The peseros are privately run; some are licensed, some aren’t. Since the 1980s, more and more lines have been popping up in organic response to demand. The city’s own website describes it like this: “[Peseros] currently serve the entire city but figuring them out can be complicated and is not always the most comfortable way to go. If you’re not used to getting around in big cities, it may be best to avoid using them.”

So 34 people from 14 organizations are trying to clean up this mess. The “collaborative table,” as they call themselves, are members of government bodies, nonprofits, think tanks, engineering firms and consultancies, who worked together for a year on their own time to solve the problem of Mexico City’s lack of data on its bus system. To accomplish what would otherwise be an expensive and time-consuming task for any one agency, they made it into a citywide participatory game. Mapatón CDMX (Mapathon, Mexico City) took place during the first two weeks of February and drew 3,594 participants.

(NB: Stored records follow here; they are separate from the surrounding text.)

{"compound": "WMo2GeSi5", "space_group": "Cm", "system": "-1.2% uniaxial strain along [010]", "method": "r2SCAN", "density of states N(E) averaged over approximately E_F ± 0.2 eV [states/eV per atom]": 0.075, "energy difference ΔE with respect to the unstrained lattice [meV/atom]": 2.812, "stress along the uniaxial loading direction (positive for tension) [GPa]": -5.465}
{"compound": "TiVCu2", "space_group": "Pmm2", "method": "LDA", "density of states N(E) averaged over approximately E_F ± 0.2 eV [states/eV per atom]": 0.777, "average band velocity magnitude at E_F [10⁵ m/s]": 3.350}
{"compound": "ordered Nb0.5Ta0.5W", "space_group": "#10", "system": "-2.4% biaxial strain in the (001) plane, other dimensions held", "method": "PBE", "remark": "doubtful", "energy difference ΔE with respect to the unstrained lattice [meV/atom]": 35.19}
{"compound": "La2AlRuO6", "space_group": "P4/mmm", "system": "at 6 GPa", "method": "WC", "density of states N(E) averaged over approximately E_F ± 0.2 eV [states/eV per atom]": 0.336}
{"compound": "PdNiGeSi", "space_group": "#26", "method": "MACE-MPA-0 (machine-learned potential)", "lowest ω_opt(Γ) (< 0 if imaginary) [1/cm]": 104.4}
{"compound": "ZrTiH2", "space_group": "Pmmm", "system": "-2% biaxial strain in the (010) plane", "method": "PBEsol", "density of states N(E) averaged over approximately E_F ± 0.2 eV [states/eV per atom]": 0.596, "average band velocity magnitude at E_F [10⁵ m/s]": 2.842, "energy difference ΔE with respect to the unstrained lattice [meV/atom]": 6.822, "mean biaxial stress (tension positive) [GPa]": -4.610}
{"compound": "rock-salt hafnium carbide", "space_group": "#225", "method": "RPBE", "V/N [Å³ per atom]": 12.7}
{"compound": "ordered Sn0.5Ge0.25Si0.25", "space_group": "#115", "system": "-1% biaxial strain in the (001) plane", "method": "PET-OMat-S (machine-learned potential)", "energy difference ΔE with respect to the unstrained lattice [meV/atom]": 1.513, "mean biaxial stress (tension positive) [GPa]": -0.847}
{"compound": "alpha-quartz silica", "space_group": "#154", "system": "+2% uniaxial strain along [0001]", "method": "PBEsol", "calculated minimum direct band gap [eV]": 5.944, "lab value": "unstrained SiO2 (P42/mnm): optical gap 8.75 eV (single crystal, 290 K, optical absorption threshold)"}
{"compound": "HfTi2SnS8", "space_group": "#12", "method": "PET-OMAD-S (machine-learned potential)", "lowest ω_opt(Γ) (< 0 if imaginary) [1/cm]": 57.66}
{"compound": "IrCo3", "space_group": "#187", "method": "SCAN", "V/N [Å³ per atom]": 11.6}
{"compound": "In2Al2NAs3", "space_group": "#6", "system": "+1.2% uniaxial strain along [100]", "method": "SevenNet-0 (machine-learned potential)", "V/N [Å³ per atom]": 21.7}
{"compound": "MnCoNi2", "space_group": "#47", "method": "MEAM (force field)", "V/N [Å³ per atom]": 11.3}
{"compound": "NbSi2C3", "space_group": "#156", "method": "PBEsol", "density ρ [g cm⁻³]": 4.432, "avg. NN distance r_NN [angstrom]": 1.929, "cell length a [angstrom]": 3.156, "lattice parameter c [angstrom]": 16.08, "mean distance d_avg of the 4 nearest atoms from the Nb site [angstrom]": 2.065}
{"compound": "ordered Sr0.5Ca0.5AlO3", "space_group": "#123", "system": "+0.75% uniaxial strain along [001]", "method": "PBEsol", "density of states N(E) averaged over approximately E_F ± 0.2 eV [states/eV per atom]": 0.636}
{"compound": "yttrium orthoaluminate", "space_group": "#155", "system": "at 8 GPa", "method": "PBE", "V/N [Å³ per atom]": 11.1, "lab value": "YAlO3 (P63/mmc) at ambient pressure: volume 12.34 Å³/atom (diffraction)"}
{"compound": "Mo3ReS5Se3", "space_group": "#156", "system": "+2.4% uniaxial strain along [11-20], other dimensions held", "method": "r²SCAN+D3(BJ)", "avg. NN distance r_NN [angstrom]": 2.436, "min. Re–1NN distance [angstrom]": 2.367, "maximum first-shell bond length around rhenium [angstrom]": 2.529}
{"compound": "lonsdaleite germanium", "system": "+2.4% biaxial strain in the (10-10) plane", "method": "GFN1-xTB (tight binding)", "lowest ω_opt(Γ) (< 0 if imaginary) [1/cm]": 52.39}
{"compound": "ordered Co2Si0.75Ge0.25", "space_group": "#6", "system": "+1.5% biaxial strain in the (001) plane", "method": "RPBE", "total magnetic moment per atom [Bohr magnetons per atom]": 0.34}
{"compound": "MoMnCdAl9", "space_group": "#187", "method": "PET-OMat-S (machine-learned potential)", "V/N [Å³ per atom]": 16.8}
{"compound": "BaTiO2S", "space_group": "#6", "method": "PBE", "lowest ω_opt(Γ) (< 0 if imaginary) [1/cm]": 94.61, "average high-frequency dielectric constant": 6.010, "direction-averaged n(0)": 2.451}
{"compound": "CrFeZnAl", "space_group": "P4mm", "method": "SevenNet-0 (machine-learned potential)", "elastic stiffness coefficient c44 [GPa]": 60.38, "Hill-averaged Poisson ratio": 0.354, "v_L (polycrystal) [km/s]": 5.010, "shear sound speed (polycrystalline) [km/s]": 2.380, "elastic Debye temperature θ_D [K]": 340.8}
{"compound": "BiTe", "space_group": "Fm-3m", "method": "LAK", "remark": "without LO-TO splitting", "highest phonon wavenumber at q = 0 (without LO–TO splitting) [1/cm]": 76, "lab value": "BiTe (P-3m1): highest zone-centre phonon 128 cm⁻¹ (film, Raman at room temperature)"}
{"compound": "Ba2SnTiO6", "space_group": "#123", "system": "at 8 GPa", "method": "PBE", "remark": "doubtful", "harmonic average of the effective mass of holes over crystal directions [mₑ]": 1.075}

{"compound": "CdO(0001)", "space_group": "P63/m", "system": "3.7 Å film", "method": "vdW-DF2", "ionization potential [eV]": 6.38}
{"compound": "Co2Ni4Cu3Pt", "space_group": "C2", "method": "PET-OMat-S (machine-learned potential)", "shear modulus (Hill average) [GPa]": 76.99, "Young's modulus (Hill average) [GPa]": 202.9, "highest zone-centre vibration of the computed cell [cm⁻¹]": 276.8, "energy of mixing from CoNi2Cu2 and CoNi2Pt2 in the Imm2 structure [meV/atom]": -12.48, "Poisson's ratio (Hill average)": 0.318, "longitudinal speed of sound in a polycrystal [km/s]": 5.224}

We ran MS-B86bl on the neutral point defect $\mathrm{Mg_{Al}}$ in CaMg$_8$Al$_4$ [No. 12] (periodic cell with 26 atoms) and found that its density of states within about 0.4 eV of the Fermi level is 0.385 states/eV per atom.
We ran DFT-PBEsol on G-phase MnAl$_{12}$ and found that its density of states within about 0.4 eV of the Fermi level is 0.305 states/eV per atom.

Here’s how the game worked: Players competed to win money and other prizes by downloading an app and earning points by riding peseros while sharing their GPS data and feeding info about routes into the nascent database with the goal of mapping the system. Sounds simple, but in fact, the Mapatón involved multiple clever algorithms to overcome some tricky problems inherent in involving so many people in a complex task.

The biggest challenge was that three-quarters of the population of Mexico City doesn’t have a smartphone.

“We had to avoid the concentration of mappings where all the phones are,” says Humberto Fuentes of the city’s Laboratorio Para La Ciudad (Laboratory for the City), one of the organizing bodies. So they created an algorithm that adjusted which routes were worth the most points to get people out and across the city.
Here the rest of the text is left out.